Footguns to surface in plugin docs:

- **Always prefer upstream-observed time** for `receivedAt` (Gmail `internalDate`, webhook `Date` header, filesystem `mtime`). Fall back to `ctx.clock.now()` only when the upstream supplies none. `receivedAt` participates in envelope-id derivation — jittering it on every poll fragments idempotency.
- **Plugins must handle fetch failure at consumption time**, regardless of ingest succeeding.
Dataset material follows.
Simulation summary

Within r2SCAN, a neutral Lu vacancy in Lu6Ge4O17 in P2/c (site 4g at 0.45 0.25 0.03, Lu-rich) is found to have a defect formation enthalpy ΔH$_f$ of 13.87 eV. A lithium dopant on a zinc site in monoclinic zinc tungsten oxide was studied in r2SCAN with HSE06 band edges, where its no-phonon line energy for electron trapping by the defect in charge state 0 equals 3.73 eV, its structural relaxation energy after a defect of charge 0 captures an electron equals 1.18 eV, its avg. phonon energy (e⁻ capture at q = 0) equals 58 meV, its lower limit of the Huang-Rhys parameter for electron capture at q = 0 equals 20.4, its classical barrier for nonradiative electron capture in the 0 charge state equals 1.37 eV and its photoluminescence peak energy for radiative recombination of a conduction-band electron with the defect in charge state 0 equals 2.55 eV. Within r2SCAN, Ca on Al's site next to S on N's site in wurtzite AlN in P63mc is found to have a minimum energy found with respect to the nearest pair for charge 0 and defect–defect distance 3.08 Å of -0.56 eV, a minimum energy found with respect to the nearest pair for charge 0 and defect–defect distance 3.64 Å of -0.18 eV and a minimum energy found with respect to the nearest pair for charge 0 and defect–defect distance 4.37 Å of 0.07 eV. Antisite chlorine on the oxygen sublattice in cubic antiperovskite Na$_3$OCl (in the growth that favours it most) was studied in r2SCAN with HSE06 band edges, where its defect formation energy of the +1 charge state for E$_F$ at the valence band edge equals -1.26 eV, its defect formation energy of the 0 charge state for E$_F$ at the valence band edge equals 2.30 eV and its defect formation energy of the -1 charge state for E$_F$ at the valence band edge equals 6.20 eV. A configurationally random alloy of Cu$_{0.75}$Ag$_{1.25}$CdSiS$_4$ in Pmn2$_1$, orthorhombic was studied in HSE06, where its calculated band gap with SOC equals 2.21 eV and its calculated E$_g$ bowing factor equals 0.15 eV. A silicon dopant on a lanthanum site next to a vacancy on the lanthanum sublattice in A-type lanthanum(III) oxide was studied in HSE06 (remark: Si_La–v_La can rearrange into a lower defect), where its binding energy (positive if bound) for E$_F$ = E$_v$ + E$_g$/2 equals 0.71 eV. Within r2SCAN, a dilute Mn impurity in Zr$_5$Te$_4$ in I4/m, tetragonal (remark: it replaces Zr; with a chemical potential of -0.33 eV for the replaced atom) is found to have a solution energy relative to the elemental solute of 0.83 eV. Within r2SCAN+rVV10, Cd$_5$Te$_4$S(11-20) in R3m, rhombohedral (Cd$_5$Te$_4$S termination above Cd$_5$Te$_4$S) is found to have an outward displacement of the outermost S atoms relative to the slab centre of -0.54 angstrom. Ge$_5$Si$_{11}$(1 1 2) in Cm, monoclinic (Ge$_3$Si$_5$ termination above Ge$_2$Si$_6$, from the bulk band edges) was studied in HSE06, where its conduction band minimum below the vacuum level equals 4.00 eV. Chevrel-phase Mo$_6$YSe$_8$(11-20) (half a plane of Se termination above half a plane of Se and Mo) was studied in r2SCAN, where its mean tensile surface stress (τ$_{11}$ + τ$_{22}$)/2 equals 1.1 N/m. The (111) surface of CuMoO4-III in P-1 (ending in 2 O over O) was studied in r2SCAN, where its on-site magnetic moment μ of the outermost Cu atoms equals 0.65 μ_B. A configurationally random alloy of In$_{2.5}$Ga$_{4.5}$Te$_{10}$ in R32, rhombohedral was studied in HSE06, where its calculated band gap with SOC equals 1.60 eV, its calculated direct band gap equals 1.69 eV and its calculated E$_g$ bowing factor equals -0.01 eV. Within HSE06, Ga vacancy in zinc-blende GaAs in F-43m (remark: v_Ga can rearrange into a lower defect; shallow levels aren't counted) is found to have a highest stable charge state of 0 e and a lowest stable charge state q$_{min}$ of -3 e. Within r2SCAN, a random alloy of Ge0.929Zr0.071O2 in P42/mnm is found to have an average Ge–O nearest-neighbor distance of 1.89 angstrom and an average Zr–O nearest-neighbor distance of 2.05 angstrom. A magnesium dopant on an aluminum site in delafossite silver aluminum oxide in R-3m, rhombohedral (in equilibrium with the phases into which the crystal would decompose) was studied in r2SCAN with HSE06 band edges, where its defect formation energy at mid-gap equals 0.58 eV. A nitrogen dopant on a sulfur site in Cd$_2$HgSeS$_2$ in Cmc2$_1$, orthorhombic (in the growth that favours it most) was studied in r2SCAN+rVV10 with HSE06 band edges, where its defect formation energy at mid-gap equals 3.86 eV. Within r2SCAN, a magnesium dopant on a hafnium site next to a niobium dopant on a hafnium site in monoclinic hafnium dioxide is found to have a binding energy (positive if bound) for Mg$_{Hf}^{2-}$ + Nb$_{Hf}^{+}$ → (Mg$_{Hf}$–Nb$_{Hf}$)$^{-}$ of 0.62 eV, a binding energy (positive if bound) for Mg$_{Hf}^{2-}$ + Nb$_{Hf}^{0}$ → (Mg$_{Hf}$–Nb$_{Hf}$)$^{2-}$ of 0.12 eV and a binding energy (positive if bound) for Mg$_{Hf}^{2-}$ + Nb$_{Hf}^{-}$ → (Mg$_{Hf}$–Nb$_{Hf}$)$^{3-}$ of -0.36 eV. Within r2SCAN, GaNi$_2$Ti$_2$Sb(0 0 1) in I-42d, tetragonal (Ti termination above GaSb, from the bulk band edges) is found to have an ionization potential of 4.51 eV. Within r2SCAN+rVV10, As$_2$Te$_2$Se(01-18) in R-3m, rhombohedral (Te termination above As) is found to have an E$_{SS}$ − E$_V$ (filled surface states) of 0.22 eV and a mean tensile surface stress (τ$_{11}$ + τ$_{22}$)/2 of 0.1 N/m. Mo$_3$S$_4$ in P-1, triclinic was studied in r2SCAN, where its heat of formation equals -0.76 eV/atom. Within r2SCAN, the (101) surface of Fe5O7 in C2/m (ending in O over O, O and Fe) is found to have an on-site magnetic moment μ of the outermost Fe atoms of 3.63 μ_B. Ta$_2$Bi$_4$O$_{11}$(1 0 1) in P-1, triclinic (2 O (out of BiO$_2$) termination above Bi (out of BiO$_2$) and Bi, from the bulk band edges) was studied in r2SCAN, where its conduction band minimum below the vacuum level equals 2.47 eV. Within r2SCAN with HSE06 band edges, an oxygen interstitial in α-aluminium oxide in R-3c, rhombohedral (in the growth that favours it most) (remark: further charges may be stable) is found to have a defect formation energy at mid-gap of 5.12 eV. Within HSE06, C$_8$H$_8$O$_4$Zn in P-1, triclinic is found to have a calculated single-layer band gap of 5.70 eV.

The corpus is an observation log; sources can 404 / 401 / expire between ingest and the next `Connection.fetch`. Ingest does not verify reachability — that is owned by a future `connection-health` concept.
- **Parties may be empty.** Webhooks and system events have no parties; the envelope still writes and `core.envelope_indexed` + `core.ingested` still fire.

## How to extend it

There is no plugin-facing extension surface for ingest itself — the seam is deliberately narrow. Hosts extend by injecting `tuning.parseIngestInput` (any `StandardSchemaV1<IngestInput>`); plugins extend transitively by contributing to the underlying registries:

- New `LocationKindDefinition` → see [source](./source.md).
- New `IdentifierKindDefinition` or `CeremonyAdapter` → see [access](./access.md).
- New listener handlers that consume `core.ingested` → see [events](./events.md).

The single new event type — `core.ingested`, payload `{ sourceId, envelopeId, sourceCreated }`, `schemaVersion: 1` — is the canonical "a source is now visible end-to-end" signal. Plugin-side `ctx.emit({ type: "core.ingested", ... })` is rejected with `EmitGuardError(reason: "namespace")`; only the core-internal ingest path may produce it.

## Where the code lives

- Contract additions: `pkgs/plugin-contract/src/index.ts` (`PluginIngest`, `IngestInput`/`IngestResult`, `IngestError` hierarchy, `"ingest"` capability literal).
- Runtime composition: `pkgs/core/src/plugin-system/registry.ts` (`ctx.ingest` wiring, capability bridge, namespace guard, TOCTOU retry).
- Builder helpers: `pkgs/core/src/source/registry.ts` (`findOrAppendCreate`), `pkgs/core/src/access/registry.ts` (`appendEnvelope`), `pkgs/core/src/access/ids.ts` (content-derived envelope id over the five-tuple).
- Tuning shape: `pkgs/core/src/plugin-system/types.ts` (`IngestTuning`).
- Behavior tests: `pkgs/plugin-contract/*ingest*.test.ts`, `pkgs/core/src/source/find-or-append-create.test.ts`, `pkgs/core/src/access/append-envelope.test.ts`, `pkgs/core/src/plugin-system/runtime-ingest*.test.ts`, `pkgs/core/src/plugin-system/capability-migration.test.ts`.

## Related

- [Source](./source.md) — owns the rows ingest find-or-creates; `findOrAppendCreate` is the builder-shaped sibling of `createSource`.
- [Access](./access.md) — owns Envelope, party rows, `core.envelope_indexed`; `appendEnvelope` is the only path that writes them.
- [Events](./events.md) — the outbox `core.ingested` rides; namespace guard rejects plugin-side emits of `core.ingested`.
- [Store](./store.md) — `BatchBuilder` + `store.batch` is the atomicity primitive every ingest call commits through.
- [Plugin system](./plugin-system.md) — the `RuntimeContext` ingest hangs off; the `ingest` capability; the loader-side migration bridge.